Washington, D.C. – Rep. Raúl M. Grijalva, a member of the House Committee on Education and the Workforce, released the following statement this morning after the House passed the badly misnamed Student Success Act (H.R. 5).
“This bill rolls back forty-five years of progress in giving disadvantaged and low-income children a good education. If we expect American students to succeed, in this country or in the global economy, our first priority has to be adequately funding their education. Instead, this bill makes almost gleefully destructive cuts in education funding and shifts taxpayer dollars to private entities. It is an ideological exercise in bad governance.
“Among many other glaring flaws, this bill directs less teacher training funds to students in poverty, eliminates requirements that schools improve the education of English Language Learners each year, removes existing accountability rules that have led to higher high school graduation rates, and allows students with disabilities to be taught to separate and lower standards. It eliminates dedicated funding for after-school, school safety, and social support programs. It also leaves untouched a federal loophole that allows districts to spend more money in wealthier schools than in poorer ones.
“Outside the Republican Party in Washington, this bill has no constituency. It is designed to please a niche political base, not to advance the cause of education in this country. It is opposed by the White House, by business leaders, by the civil rights community, by organized labor, by disability advocates and by leading education organizations. There was no reason to pass this bill except to tick a box on a badly prioritized to-do list.

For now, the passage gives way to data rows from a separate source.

| crystal | theory | remark | log10 of the high-pressure-limit rate constant in s⁻¹ at 200 °C | log10 of the high-pressure-limit rate constant in s⁻¹ at 300 °C | log10 of the high-pressure-limit rate constant in s⁻¹ at 400 °C |
|---|---|---|---|---|---|
| gas-phase reaction V(NiPr2)4 → VH(NiPr2)3 + iPrN=CMe2 | transition-state theory on ωB97M(2)//PBE0-D3(BJ) | not checked against measurements | -9.3 | -5.4 | -2.6 |
| gas-phase reaction Al(NEt2)3 → AlH(NEt2)2 + EtN=CHMe | transition-state theory on ωB97M-V//PBE0-D3(BJ) | not checked against measurements | -4.3 | -1.2 | 0.9 |
| gas-phase reaction Si(NHiPr)(NMe2)3 → Si(NH2)(NMe2)3 + propene | transition-state theory on PBE0-D3(BJ) | not checked against measurements | -18.8 | -13.2 | -9.2 |
| gas-phase reaction BCl2(OEt) → BCl2(OH) + C2H4 | transition-state theory on PBE0-D3(BJ) | not checked against measurements | -13.8 | -9.0 | -5.6 |
| gas-phase reaction SiH2(NHtBu)2 → Si(NHtBu)2 + H2 | transition-state theory on r²SCAN-D4//PBE0-D3(BJ) | not checked against measurements | -17.4 | -12.0 | -8.2 |
| the gas-phase reaction Zr(iPr)4 → ZrH(iPr)3 + propene | transition-state theory on r²SCAN-D4//ωB97M-V | not checked against measurements; the saddle lies below the separated products | 0.4 | 2.5 | 4.0 |
| gas-phase reaction AsH2(NEtMe) → AsH + HNEtMe | transition-state theory on CCSD(T)//PBE0-D3(BJ) | not checked against measurements; the products need a change of spin | -5.8 | -2.4 | -0.1 |
| gas-phase reaction BH2(NMe2) → BH3 + MeN=CH2 | transition-state theory on ωB97M(2)//ωB97M-V | not checked against measurements; the saddle lies below the separated products | -12.3 | -7.7 | -4.5 |
| gas-phase reaction Zr(NMe2)3(NEt2) → ZrH(NMe2)3 + EtN=CHMe | transition-state theory on ωB97M(2)//PBE0-D3(BJ) | not checked against measurements; the saddle lies below the separated products | -4.5 | -1.5 | 0.7 |
| gas-phase reaction Sc(NMe2)3 → ScH(NMe2)2 + MeN=CH2 | transition-state theory on r²SCAN-D4//PBE0-D3(BJ) | not checked against measurements; the saddle lies below the separated products | -2.8 | 1.0 | 3.7 |
| the gas-phase reaction AsH2Et → AsH3 + C2H4 | transition-state theory on CCSD(T)//PBE0-D3(BJ) | not checked against measurements | -15.6 | -10.5 | -6.9 |
| gas-phase reaction Ge(NEt2)2 → Ge(NHEt)(NEt2) + C2H4 | transition-state theory on ωB97M-V//PBE0-D3(BJ) | not checked against measurements | -16.4 | -11.2 | -7.5 |
| the gas-phase reaction SiH3(vinyl) → SiH2 + C2H4 | transition-state theory on ωB97M(2)//PBE0-D3(BJ) | not checked against measurements | -18.4 | -12.8 | -8.8 |
| gas-phase reaction GeH3(NMe2) → GeH4 + MeN=CH2 | transition-state theory on CCSD(T)//PBE0-D3(BJ) | not checked against measurements | -23.5 | -17.1 | -12.6 |
| gas-phase reaction AlH2(NHtBu) → AlH + tBuNH2 | transition-state theory on r²SCAN-D4//PBE0-D3(BJ) | not checked against measurements | -15.9 | -10.7 | -7.1 |
| gas-phase reaction Ti(vinyl)(NMe2)3 → TiH(NMe2)3 + C2H2 | transition-state theory on r²SCAN-D4//PBE0-D3(BJ) | not checked against measurements | -9.6 | -5.6 | -2.8 |
| gas-phase reaction ZrEt(NMe2)3 → ZrH(NMe2)3 + C2H4 | transition-state theory on ωB97M(2)//PBE0-D3(BJ) | not checked against measurements | -3.0 | -0.3 | 1.7 |
| the gas-phase reaction AlCl2(OEt) → AlCl2(OH) + C2H4 | transition-state theory on CCSD(T)//PBE0-D3(BJ) | not checked against measurements | -16.2 | -11.1 | -7.4 |
| the gas-phase reaction Mg(OEt)2 → Mg(OH)(OEt) + C2H4 | transition-state theory on PBE0-D3(BJ) | not checked against measurements | -14.5 | -9.6 | -6.1 |
| the gas-phase reaction Ge(nPr)4 → GeH(nPr)3 + propene | transition-state theory on ωB97M(2)//PBE0-D3(BJ) | not checked against measurements | -26.9 | -19.7 | -14.6 |
| the gas-phase reaction SeH(NEtMe) → SeH(NHMe) + C2H4 | transition-state theory on ωB97M(2)//PBE0-D3(BJ) | not checked against measurements | -17.6 | -12.1 | -8.3 |
| gas-phase reaction ZnMe(OiPr) → ZnMe(OH) + propene | transition-state theory on r²SCAN-D4//PBE0-D3(BJ) | not checked against measurements | -12.6 | -7.9 | -4.6 |
| gas-phase reaction SnH3(nPr) → SnH4 + propene | transition-state theory on CCSD(T)//PBE0-D3(BJ) | not checked against measurements | -23.9 | -17.3 | -12.7 |
| the gas-phase reaction Hf(iBu)(NMe2)3 → HfH(NMe2)3 + Me2C=CH2 | transition-state theory on ωB97M-V//PBE0-D3(BJ) | not checked against measurements | -1.1 | 1.4 | 3.1 |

“We have been debating bills of this kind for more than a decade now. If we’ve learned anything, it’s that shoving ideology down students’ throats hasn’t done anyone any good. The Student Success Act walks away from the Elementary and Secondary Education Act’s historic commitment to giving each of America’s children a high-quality education. Continuing any further down this path will be disastrous, and I hope the people who supported the bill today explain back home why they voted the way they did.”